Reputation: 129
We downloaded .osm file from openstreetmaps gis data and converted it into .csv file through osmconvert.exe. The csv file is of 3.5 GB of size. We tried importing it to the database through heidisql. Also tried to import the file into database using below php script
$path = "../../indiacountry.csv";
$row = 0;
if (($handle = fopen($path, "r")) !== FALSE) {
while (($data = fgetcsv($handle, 1000, ",")) !== FALSE) {
$row++;
$data_entries[] = $data ;
}
fclose($handle);
}
// this you'll have to expand
foreach($data_entries as $line){
$ts++;
if ($ts>0)
{
$ft++;
if(mysql_query("insert into mbrace_resources.street_unit_number_india(id1) values ('".str_replace ("'","",$line [0])."')") or die("the eror ".mysql_error()));
}
// $db->execute($line);
}
When we first tried this script, there was memory_limit error and timeout. We changed memory_limit to 4000MB and set time limit to 0. Then tried the script again, the page was blank and continuously tried to execute the script, but not a single row got inserted into the table.
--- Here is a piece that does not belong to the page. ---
{"material": "amorphous Si₄O₅N₂", "defect": "Pt in place of Si", "method": "These results are calculated by density functional theory, in the hybrid HSE06 unless a key names another functional. The film is modelled by 6 periodic cells, with no surface, which were chosen from 32 for a low energy, a wide gap and few dangling bonds. First learned NEP potentials quenched them from the melt at about 4 K/ps and a chosen density, with springs against gas molecules, and the learned PET-MAD-S 1.6 annealed those. r²SCAN then aged each by keeping whichever of over 100 local disturbances lowered it, and r²SCAN+rVV10 relaxed it to zero stress. Plain r²SCAN then relaxed its atoms once more. Each site is a random Si atom of a cell. The film only relaxes about the defect, and isn't melted or annealed with it, so an impurity that was there during growth may be bonded otherwise. Our plane-wave PAW DFT code relaxed each charge at fixed volume and spin, first in r²SCAN (500 eV) from distorted starts and from the neighbouring charges' structures, and then in HSE06 (450 eV) from the best of those, at the k-point (¼, ¼, ¼), with Γ too for the band edges. Spin–orbit coupling and zero-point motion are left out. Charged cells have Kumagai and Oba's correction, and vertical levels that of Gake et al., both in our own code, with the film's dielectric constants from perturbation theory in r²SCAN, at Γ in one to three of its cells.", "known_error": "In our tests, mostly on vacancies, H and main-group guests in oxides and nitrides, a site's thermodynamic level in HSE06 moved by 0.05 eV in VASP at the same structures (root mean square), by 0.2 in a cell four times as large, and by 0.2 with 60% more starts, which moved a mean of six sites by 0.1. Most hardly moved, and a few by 1 eV or more. Those starts moved HSE06's vertical levels by 0.4 eV, and formation energies in both HSE06 and r²SCAN by 0.2, apart from two sites in Si₃N₄. Where we compared them, HSE06's gaps of such cells lay from about 1.5 eV under measured ones (SiO₂ and AlN) to about 1 over (Nb₂O₅), so whether a level near an edge is in a real film's gap isn't settled.", "check_against_measurements": "We found no measured level of an identified defect in an amorphous nitride. In HSE06, eleven vertical levels in amorphous oxides were 0.9 eV from measured absorption, photoemission and detrapping energies (root mean square), which misses our bar of 0.6, though an absorption also has the attraction that these leave out. The error in a change was 1.2 eV, against 2.1 for predicting none. HSE06's thermodynamic levels in two silicate glasses failed against redox potentials in melts: under 80% of pairs were in order, and changes were worse than predicting none. A melt compensates each charge and these cells don't, and the errors follow the defect's charge, by about 1 eV for each unit.", "warnings": ["Some of these results are doubtful; see the notes after them."], "definitions": "A level is the Fermi level at which two relaxed charges are equal in energy, whatever barrier lies between them. A vertical level keeps the atoms of its first charge, and has no attraction between electron and hole. Each method's edges are its own highest filled and lowest empty levels of the same cell with nothing added. They can be tail states, and they and the film's own traps can lie on the miscoordinated atoms that a fast quench leaves. U is the level at which a charge gains an electron less that at which it loses one. It is given only at sites where every carrier is on or beside the defect, and the spin on the Pt changes in both steps with no bond between anions made or broken, so its mean needn't be the difference of the mean levels. A carrier counts as spread if under about half of it lies in a sphere of 15 atoms' volume. So small a cell can't hold a shallow, hydrogen-like state. A state with no unpaired electron is spin-restricted. Each method has its own state of each charge, which is the lowest that it found, except that one with a spread carrier has to be 0.7 eV lower to count, and one with a carrier trapped elsewhere 0.5 eV. Charges that weren't tried can be lower, as the film itself can trap further carriers. A bond is any contact within 0.45 Å of the covalent radii's sum that no third atom bridges at over 80°. Formation energies have the Fermi level at the method's own valence edge, and exchange atoms with fcc Pt and Si. They leave out what the glass itself gained, where undoing the defect shows a gain. If the Pt held all the change, its formal valence would be the charge plus 4. An atom's spin or share is that in its Voronoi cell.", "charges_tried": ["+1", "0", "−1", "−2"], "charges_left_out_as_too_large_for_the_cell": ["−3", "−4"], "site": "3 of 6", "place_angstrom": [7.14, 3.5, 1.34], "bonds_of_the_Si_that_was_there_in_r2scan": "O at 1.63, O at 1.66, N at 1.69, N at 1.73 Å", "the_host_cells_atoms_by_number_of_bonds_in_r2scan": {"N": {"2": 1, "3": 19}, "O": {"2": 49, "3": 1}, "Si": {"4": 40}}, "structure_before_relaxing_made_from_the_r2scan_host": {"lattice_angstrom": [[11.6, 0.267, -0.137], [0.267, 11.379, 0.111], [-0.137, 0.111, 11.269]], "positions_angstrom": {"N1": [10.66, 8.31, 9.76], "N2": [6.32, 10.65, 8.86], "N3": [9.03, 11.58, 1.66], "N4": [0.38, 2.73, 5.43], "N5": [5.75, 4.04, 0.46], "N6": [9.39, 2.13, 3.01], "N7": [0.46, 5.58, 5.05], "N8": [8.71, 9.1, 3.46], "N9": [8.63, 5.84, 7.69], "N10": [0.14, 0.65, 1.58], "N11": [6.67, 2.21, 2.33], "N12": [10.75, 4.31, 6.97], "N13": [6.75, 9.85, 6.01], "N14": [4.08, 11.04, 10.7], "N15": [3.14, 1.03, 8.37], "N16": [11.04, 7.17, 7.24], "N17": [11.23, 8.55, 4.75], "N18": [7.51, 11.49, 4.0], "N19": [1.23, 5.93, 2.29], "N20": [3.11, 2.29, 5.88], "O21": [8.53, 3.52, 9.01], "O22": [10.58, 6.41, 0.52], "O23": [11.06, 1.41, 7.45], "O24": [10.73, 4.4, 2.2], "O25": [3.9, 9.74, 8.29], "O26": [10.17, 6.84, 2.97], "O27": [8.75, 8.47, 7.62], "O28": [2.94, 11.08, 1.73], "O29": [3.9, 3.63, 8.17], "O30": [2.16, 3.85, 3.79], "O31": [10.66, 10.77, 3.22], "O32": [3.96, 5.94, 7.03], "O33": [4.07, 2.56, 1.99], "O34": [8.33, 3.08, 0.31], "O35": [1.47, 10.13, 3.6], "O36": [3.3, 7.2, 0.8], "O37": [1.34, 1.04, 10.48], "O38": [1.55, 10.59, 7.69], "O39": [4.62, 1.1, 4.02], "O40": [4.81, 9.13, 1.45], "O41": [5.85, 6.69, 0.59], "O42": [3.05, 4.59, 0.67], "O43": [1.83, 1.27, 3.64], "O44": [1.87, 7.54, 6.35], "O45": [5.56, 0.97, 6.52], "O46": [10.76, 10.06, 7.71], "O47": [6.25, 8.66, 4.02], "O48": [3.63, 11.07, 6.06], "O49": [3.56, 2.44, 10.71], "O50": [9.65, 4.41, 4.5], "O51": [1.16, 6.38, 10.83], "O52": [8.02, 4.45, 2.36], "O53": [11.61, 11.2, 5.51], "O54": [8.81, 10.16, 10.03], "O55": [7.75, 1.23, 9.98], "O56": [11.31, 10.87, 10.62], "O57": [6.25, 4.62, 7.84], "O58": [5.22, 0.18, 1.65], "O59": [1.4, 2.96, 7.97], "O60": [4.95, 8.57, 10.26], "O61": [7.26, 5.57, 10.06], "O62": [10.77, 5.58, 9.39], "O63": [6.6, 7.23, 6.44], "O64": [3.04, 6.22, 4.48], "O65": [4.67, 5.67, 9.63], "O66": [4.3, 8.2, 5.75], "O67": [10.1, 9.19, 1.02], "O68": [8.22, 11.56, 7.68], "O69": [10.29, 2.01, 10.48], "O70": [8.93, 7.15, 5.3], "Si71": [2.94, 1.07, 10.08], "Si72": [4.12, 3.39, 0.61], "Si73": [5.16, 1.51, 2.57], "Si74": [10.22, 0.91, 2.2], "Si75": [3.32, 6.95, 5.93], "Si76": [3.11, 10.95, 7.59],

After going through all of this, we feel the only way forward was to split the csv file into multiple files.
How shall we do it.
Thanks in advance
Upvotes: 1
Views: 7826
Reputation: 94642
The script you show is reading the WHOLE .csv
file into an in memory array. Its not surprising it wont run that will require at least 3.5gig+ of memory.
Instead read one line from the file and apply it directly to the database.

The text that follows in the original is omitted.